→ **REQUIRED WORK**
1/ Check these statements against the text excerpt on product quality and the ACI circuit: (a) Most of the writer's projects were completed early and within budget. (b) The zener used in the 741 circuit was 5.6V. (c) The writer looked into running the LM311 from a positive power supply to ground only. For each, reply yes or no according to whether it agrees, and quote the words that decide it.
2/ According to the text excerpt on product quality and the ACI circuit, in which manual can the 741 circuit be found?

→ **TEXT EXCERPT**
Time is money (especially when the bonus payments of your local psychopath aka "manager" depend on being in or below budget) and so they call it "done". But this is not how you get stellar products which are ... perfect and very satisfying for both the customer and the maker !

 

There were very few famous companies out there which consistently designed and made stellar products. Names like Hewlett Packard, Tektronix (for instruments) or Burr-Brown and Linear Technology (for ICs) come into mind. But all these once famous and highly regarded companies share a common fate: once the founders were gone and the hired managers took over,  rot and decline set in and crappy products were made and sold which never should have existed at all. In some cases the company ran out of money (or was too small to defend itself against hostile takeover) and then was bought by a much larger corporation, which, by definition, always has internal rot and lousy products, and a management / mindset which spoils and ruins everything. So in the end, all the stellar reputation built over many decades is quickly ruined by the new owners / new management. This is how stellar companies rise and fall. The most sad example properly being Hewlett Packard. Carly Fiorina "managed" to destroy  in a few years what the founders had built in more than 60 years.

 

I have always resisted pressure from management to cut corners and make crappy designs.  So most of my projects were over budget and / or late. But once they went into production, they were always trouble free, had consistently good yields, and never came back to haunt me. So I could fully focus on new projects. Those colleagues who gave in to pressure from moronic managers only concerned with their bonuses had a different fate ... their products more often than not had yield issues or - even worse - field failures requiring mask revisions after the release. Or they were quirky and the customers hated these ICs, so they never became "stellar" products. This is what happens when designers listen to moronic / greedy managers. (Not all managers are bad like that, though. But most are. The "Dilbert" comic strips are popular for a reason.)

 

My policy to never compromise the quality of my work extends even into the hobby realm, so this is another reason why I rather abandon some project that is not yet perfected and would take too much time to get it up to my standards. Some projects are simply not worth doing (or completing). Alas, you can't always tell which project is worthwhile to do at the beginning. At the beginning, all projects look rewarding, otherwise you would not start them in the first place. But once, down the road, you come to a point where any further progress would take unjustifyable amount of effort, time and money, you better stop and put it on the back burner. Or right into the trash can. Depending what it is.

 

If you really want to continue working on the ACI where I stopped, try a resistor and zener diode combination in the negative power supply of the LM311. The zener I used in the 741 circuit was 5.6V but as long as the power supplies are in a range where the circuit would work, any zener voltage would do, but keep in mind that the power dissipation on each component and calculate it before putting them into the ACI. I have a hunch that, together with your supply filter capacitor right at the LM311, this might be a good solution. But I don't have the time nor the motivation to try.

I also did not look into the option to do away with the negative power supply and run the LM311 from a positive power supply to ground only.

 

This is all the hints I have for you. The 741 circuit can be found in the Apple-II manual. But if you can make the LM311 circuit work well enough, then we don't need the 741 solution.

→ **LISTED ENTRIES**
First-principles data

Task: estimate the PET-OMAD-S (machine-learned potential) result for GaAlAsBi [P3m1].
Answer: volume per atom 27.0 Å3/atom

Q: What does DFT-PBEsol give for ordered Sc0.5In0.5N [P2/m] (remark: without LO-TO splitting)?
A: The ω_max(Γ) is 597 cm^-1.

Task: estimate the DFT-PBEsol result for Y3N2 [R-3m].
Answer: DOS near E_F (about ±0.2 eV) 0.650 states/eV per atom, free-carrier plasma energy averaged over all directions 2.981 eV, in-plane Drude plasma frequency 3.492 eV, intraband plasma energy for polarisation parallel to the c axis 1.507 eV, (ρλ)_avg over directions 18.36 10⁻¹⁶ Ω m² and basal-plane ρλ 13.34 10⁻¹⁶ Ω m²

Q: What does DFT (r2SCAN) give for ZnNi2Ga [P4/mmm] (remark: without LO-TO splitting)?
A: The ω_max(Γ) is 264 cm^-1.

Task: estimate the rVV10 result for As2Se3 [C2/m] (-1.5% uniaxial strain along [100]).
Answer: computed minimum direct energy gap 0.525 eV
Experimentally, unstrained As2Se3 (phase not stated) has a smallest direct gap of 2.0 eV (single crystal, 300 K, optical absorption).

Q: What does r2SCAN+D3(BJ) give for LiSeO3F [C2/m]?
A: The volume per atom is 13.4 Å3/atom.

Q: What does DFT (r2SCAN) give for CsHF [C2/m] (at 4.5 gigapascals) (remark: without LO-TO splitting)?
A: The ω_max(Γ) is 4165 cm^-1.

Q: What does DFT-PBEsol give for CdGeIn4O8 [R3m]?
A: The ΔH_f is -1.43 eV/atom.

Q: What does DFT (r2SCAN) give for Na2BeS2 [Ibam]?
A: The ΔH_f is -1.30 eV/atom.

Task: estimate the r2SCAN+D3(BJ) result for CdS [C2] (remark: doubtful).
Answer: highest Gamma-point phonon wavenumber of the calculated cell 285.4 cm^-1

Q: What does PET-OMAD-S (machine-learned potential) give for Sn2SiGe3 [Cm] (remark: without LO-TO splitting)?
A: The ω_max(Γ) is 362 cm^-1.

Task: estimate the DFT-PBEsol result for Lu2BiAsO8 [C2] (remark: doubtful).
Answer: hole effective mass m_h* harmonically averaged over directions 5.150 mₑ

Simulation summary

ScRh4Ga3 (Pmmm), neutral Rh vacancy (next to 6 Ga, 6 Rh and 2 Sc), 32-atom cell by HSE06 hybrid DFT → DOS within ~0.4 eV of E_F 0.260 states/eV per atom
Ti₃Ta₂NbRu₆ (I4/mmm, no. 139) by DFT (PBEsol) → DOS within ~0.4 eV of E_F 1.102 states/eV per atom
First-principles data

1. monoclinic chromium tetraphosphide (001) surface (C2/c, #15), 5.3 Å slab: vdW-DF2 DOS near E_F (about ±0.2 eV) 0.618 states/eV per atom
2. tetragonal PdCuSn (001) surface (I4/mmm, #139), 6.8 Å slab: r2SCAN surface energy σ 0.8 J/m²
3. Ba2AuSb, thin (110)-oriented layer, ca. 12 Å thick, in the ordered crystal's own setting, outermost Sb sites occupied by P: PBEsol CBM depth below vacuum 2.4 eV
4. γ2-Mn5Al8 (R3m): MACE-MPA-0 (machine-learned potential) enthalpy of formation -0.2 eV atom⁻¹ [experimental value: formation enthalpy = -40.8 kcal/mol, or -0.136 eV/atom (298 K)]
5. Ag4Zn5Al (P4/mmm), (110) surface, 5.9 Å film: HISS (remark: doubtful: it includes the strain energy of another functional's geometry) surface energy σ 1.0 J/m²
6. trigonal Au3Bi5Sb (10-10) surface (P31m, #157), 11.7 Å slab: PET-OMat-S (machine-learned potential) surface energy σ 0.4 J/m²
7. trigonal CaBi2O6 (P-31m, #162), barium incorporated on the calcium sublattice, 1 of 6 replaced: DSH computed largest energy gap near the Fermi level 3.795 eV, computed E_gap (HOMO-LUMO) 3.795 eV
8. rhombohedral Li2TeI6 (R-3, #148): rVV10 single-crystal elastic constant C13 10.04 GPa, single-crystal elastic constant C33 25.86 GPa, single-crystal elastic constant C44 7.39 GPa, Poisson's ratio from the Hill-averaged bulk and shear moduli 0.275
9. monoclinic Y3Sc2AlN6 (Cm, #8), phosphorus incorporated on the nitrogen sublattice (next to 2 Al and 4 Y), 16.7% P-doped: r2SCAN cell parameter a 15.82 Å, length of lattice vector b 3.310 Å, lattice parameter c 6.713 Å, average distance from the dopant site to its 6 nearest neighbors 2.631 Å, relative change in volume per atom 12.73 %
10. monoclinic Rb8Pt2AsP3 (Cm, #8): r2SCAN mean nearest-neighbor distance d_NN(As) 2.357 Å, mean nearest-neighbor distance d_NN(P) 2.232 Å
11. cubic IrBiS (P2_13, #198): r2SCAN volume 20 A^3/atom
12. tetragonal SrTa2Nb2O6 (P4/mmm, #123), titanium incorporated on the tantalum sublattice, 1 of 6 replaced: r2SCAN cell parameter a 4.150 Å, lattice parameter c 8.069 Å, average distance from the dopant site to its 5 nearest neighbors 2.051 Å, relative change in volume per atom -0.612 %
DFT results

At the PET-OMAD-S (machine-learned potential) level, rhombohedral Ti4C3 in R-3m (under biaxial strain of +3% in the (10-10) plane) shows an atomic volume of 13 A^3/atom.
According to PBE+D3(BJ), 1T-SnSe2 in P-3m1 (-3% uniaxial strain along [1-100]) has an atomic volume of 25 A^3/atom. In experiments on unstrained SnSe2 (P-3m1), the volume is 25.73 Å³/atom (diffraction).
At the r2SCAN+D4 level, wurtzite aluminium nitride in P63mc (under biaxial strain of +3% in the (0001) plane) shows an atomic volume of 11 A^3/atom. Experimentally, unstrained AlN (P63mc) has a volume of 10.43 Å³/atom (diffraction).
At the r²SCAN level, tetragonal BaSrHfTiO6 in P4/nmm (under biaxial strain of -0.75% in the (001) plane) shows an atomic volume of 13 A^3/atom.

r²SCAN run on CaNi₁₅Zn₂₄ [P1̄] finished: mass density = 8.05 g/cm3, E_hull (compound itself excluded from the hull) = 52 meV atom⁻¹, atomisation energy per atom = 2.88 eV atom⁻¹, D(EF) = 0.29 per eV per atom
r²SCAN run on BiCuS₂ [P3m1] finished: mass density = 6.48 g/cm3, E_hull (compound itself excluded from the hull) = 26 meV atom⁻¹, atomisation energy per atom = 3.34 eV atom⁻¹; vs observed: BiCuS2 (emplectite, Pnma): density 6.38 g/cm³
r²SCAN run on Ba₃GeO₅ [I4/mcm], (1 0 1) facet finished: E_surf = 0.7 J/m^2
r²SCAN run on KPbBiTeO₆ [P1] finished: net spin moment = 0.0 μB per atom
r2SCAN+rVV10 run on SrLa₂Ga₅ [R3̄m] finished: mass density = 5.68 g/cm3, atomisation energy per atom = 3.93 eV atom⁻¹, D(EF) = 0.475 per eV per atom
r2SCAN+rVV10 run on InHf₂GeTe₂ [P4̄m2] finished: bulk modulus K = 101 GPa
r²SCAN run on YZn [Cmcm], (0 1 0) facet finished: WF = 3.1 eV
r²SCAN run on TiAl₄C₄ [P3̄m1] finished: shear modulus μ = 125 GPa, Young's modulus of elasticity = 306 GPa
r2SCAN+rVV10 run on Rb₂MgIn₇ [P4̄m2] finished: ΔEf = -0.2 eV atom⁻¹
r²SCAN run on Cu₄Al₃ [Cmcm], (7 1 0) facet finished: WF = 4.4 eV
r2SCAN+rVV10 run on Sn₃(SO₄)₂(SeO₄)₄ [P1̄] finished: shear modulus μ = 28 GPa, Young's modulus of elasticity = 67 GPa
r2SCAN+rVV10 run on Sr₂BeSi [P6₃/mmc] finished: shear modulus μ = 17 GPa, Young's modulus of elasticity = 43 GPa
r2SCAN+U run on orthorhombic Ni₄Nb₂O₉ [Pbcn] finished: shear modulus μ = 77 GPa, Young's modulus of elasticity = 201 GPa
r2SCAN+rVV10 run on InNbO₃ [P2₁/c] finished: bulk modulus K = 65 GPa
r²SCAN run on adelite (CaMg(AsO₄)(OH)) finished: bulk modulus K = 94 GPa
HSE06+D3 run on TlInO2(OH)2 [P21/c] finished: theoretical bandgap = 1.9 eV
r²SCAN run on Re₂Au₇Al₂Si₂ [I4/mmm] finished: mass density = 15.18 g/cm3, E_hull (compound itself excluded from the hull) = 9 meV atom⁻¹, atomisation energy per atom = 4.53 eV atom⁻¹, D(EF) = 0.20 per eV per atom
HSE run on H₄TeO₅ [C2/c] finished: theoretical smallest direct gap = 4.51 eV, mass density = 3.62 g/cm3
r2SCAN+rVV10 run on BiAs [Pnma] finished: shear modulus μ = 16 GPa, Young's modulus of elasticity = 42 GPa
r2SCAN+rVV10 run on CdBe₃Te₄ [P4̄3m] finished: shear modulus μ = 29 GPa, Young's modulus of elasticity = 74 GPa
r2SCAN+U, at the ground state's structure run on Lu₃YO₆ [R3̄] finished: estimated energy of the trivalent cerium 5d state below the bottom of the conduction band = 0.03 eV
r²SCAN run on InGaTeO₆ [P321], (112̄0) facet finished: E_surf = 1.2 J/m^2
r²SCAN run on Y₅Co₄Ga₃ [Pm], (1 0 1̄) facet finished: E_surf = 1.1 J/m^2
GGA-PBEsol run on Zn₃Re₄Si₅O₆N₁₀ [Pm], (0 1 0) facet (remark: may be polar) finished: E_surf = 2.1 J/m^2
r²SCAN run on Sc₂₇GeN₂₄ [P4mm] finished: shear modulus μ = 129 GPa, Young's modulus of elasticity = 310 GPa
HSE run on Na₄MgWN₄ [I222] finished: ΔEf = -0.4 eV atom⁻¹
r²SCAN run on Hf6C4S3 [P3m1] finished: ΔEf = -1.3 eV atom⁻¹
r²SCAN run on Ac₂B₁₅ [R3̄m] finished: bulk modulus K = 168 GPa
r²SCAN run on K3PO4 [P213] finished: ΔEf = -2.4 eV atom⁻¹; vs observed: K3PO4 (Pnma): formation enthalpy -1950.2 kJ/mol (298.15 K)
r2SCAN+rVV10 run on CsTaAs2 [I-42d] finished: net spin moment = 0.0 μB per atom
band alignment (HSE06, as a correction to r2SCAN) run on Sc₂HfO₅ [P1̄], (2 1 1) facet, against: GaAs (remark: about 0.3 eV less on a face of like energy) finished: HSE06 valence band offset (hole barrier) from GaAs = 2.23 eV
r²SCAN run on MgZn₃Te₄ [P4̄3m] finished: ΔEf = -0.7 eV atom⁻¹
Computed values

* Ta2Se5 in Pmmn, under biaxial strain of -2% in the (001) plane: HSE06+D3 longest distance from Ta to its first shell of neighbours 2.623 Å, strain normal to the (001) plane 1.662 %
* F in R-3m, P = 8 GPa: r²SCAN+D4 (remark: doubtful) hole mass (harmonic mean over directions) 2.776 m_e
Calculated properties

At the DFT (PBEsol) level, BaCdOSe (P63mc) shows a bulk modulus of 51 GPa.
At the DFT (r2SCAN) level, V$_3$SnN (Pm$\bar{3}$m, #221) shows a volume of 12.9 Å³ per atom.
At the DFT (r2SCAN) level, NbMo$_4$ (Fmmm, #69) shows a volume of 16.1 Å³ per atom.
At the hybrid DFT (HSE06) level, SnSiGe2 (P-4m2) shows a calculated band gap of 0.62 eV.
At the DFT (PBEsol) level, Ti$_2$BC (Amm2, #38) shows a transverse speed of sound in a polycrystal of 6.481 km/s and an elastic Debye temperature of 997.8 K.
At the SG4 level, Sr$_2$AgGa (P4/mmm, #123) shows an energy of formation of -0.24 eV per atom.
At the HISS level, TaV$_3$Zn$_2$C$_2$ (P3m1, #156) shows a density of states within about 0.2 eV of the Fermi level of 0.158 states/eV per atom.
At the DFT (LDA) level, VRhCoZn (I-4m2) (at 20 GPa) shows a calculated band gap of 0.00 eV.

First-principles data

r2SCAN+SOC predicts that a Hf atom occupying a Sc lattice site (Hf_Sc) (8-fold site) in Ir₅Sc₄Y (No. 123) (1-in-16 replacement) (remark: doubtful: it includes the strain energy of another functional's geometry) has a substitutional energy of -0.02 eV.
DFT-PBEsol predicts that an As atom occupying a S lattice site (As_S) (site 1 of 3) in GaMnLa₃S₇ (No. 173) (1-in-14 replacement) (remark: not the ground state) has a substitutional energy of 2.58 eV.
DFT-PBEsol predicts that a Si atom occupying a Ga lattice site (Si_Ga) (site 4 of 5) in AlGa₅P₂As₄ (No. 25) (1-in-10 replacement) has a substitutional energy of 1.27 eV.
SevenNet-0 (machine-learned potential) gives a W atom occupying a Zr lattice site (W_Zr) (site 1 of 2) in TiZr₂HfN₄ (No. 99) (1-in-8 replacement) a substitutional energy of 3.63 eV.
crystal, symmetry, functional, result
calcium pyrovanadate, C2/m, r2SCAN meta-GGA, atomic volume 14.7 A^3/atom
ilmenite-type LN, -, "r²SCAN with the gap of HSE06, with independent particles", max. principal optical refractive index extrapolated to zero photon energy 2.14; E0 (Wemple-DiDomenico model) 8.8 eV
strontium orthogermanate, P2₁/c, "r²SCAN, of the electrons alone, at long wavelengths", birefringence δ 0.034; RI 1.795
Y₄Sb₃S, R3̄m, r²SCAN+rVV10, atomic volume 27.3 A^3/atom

→ **ANSWER SECTION**
1/
(a) No: "most of my projects were over budget and / or late"
(b) Yes: "The zener I used in the 741 circuit was 5.6V"
(c) No: "I also did not look into the option to do away with the negative power supply and run the LM311 from a positive power supply to ground only."

2/ The Apple-II manual.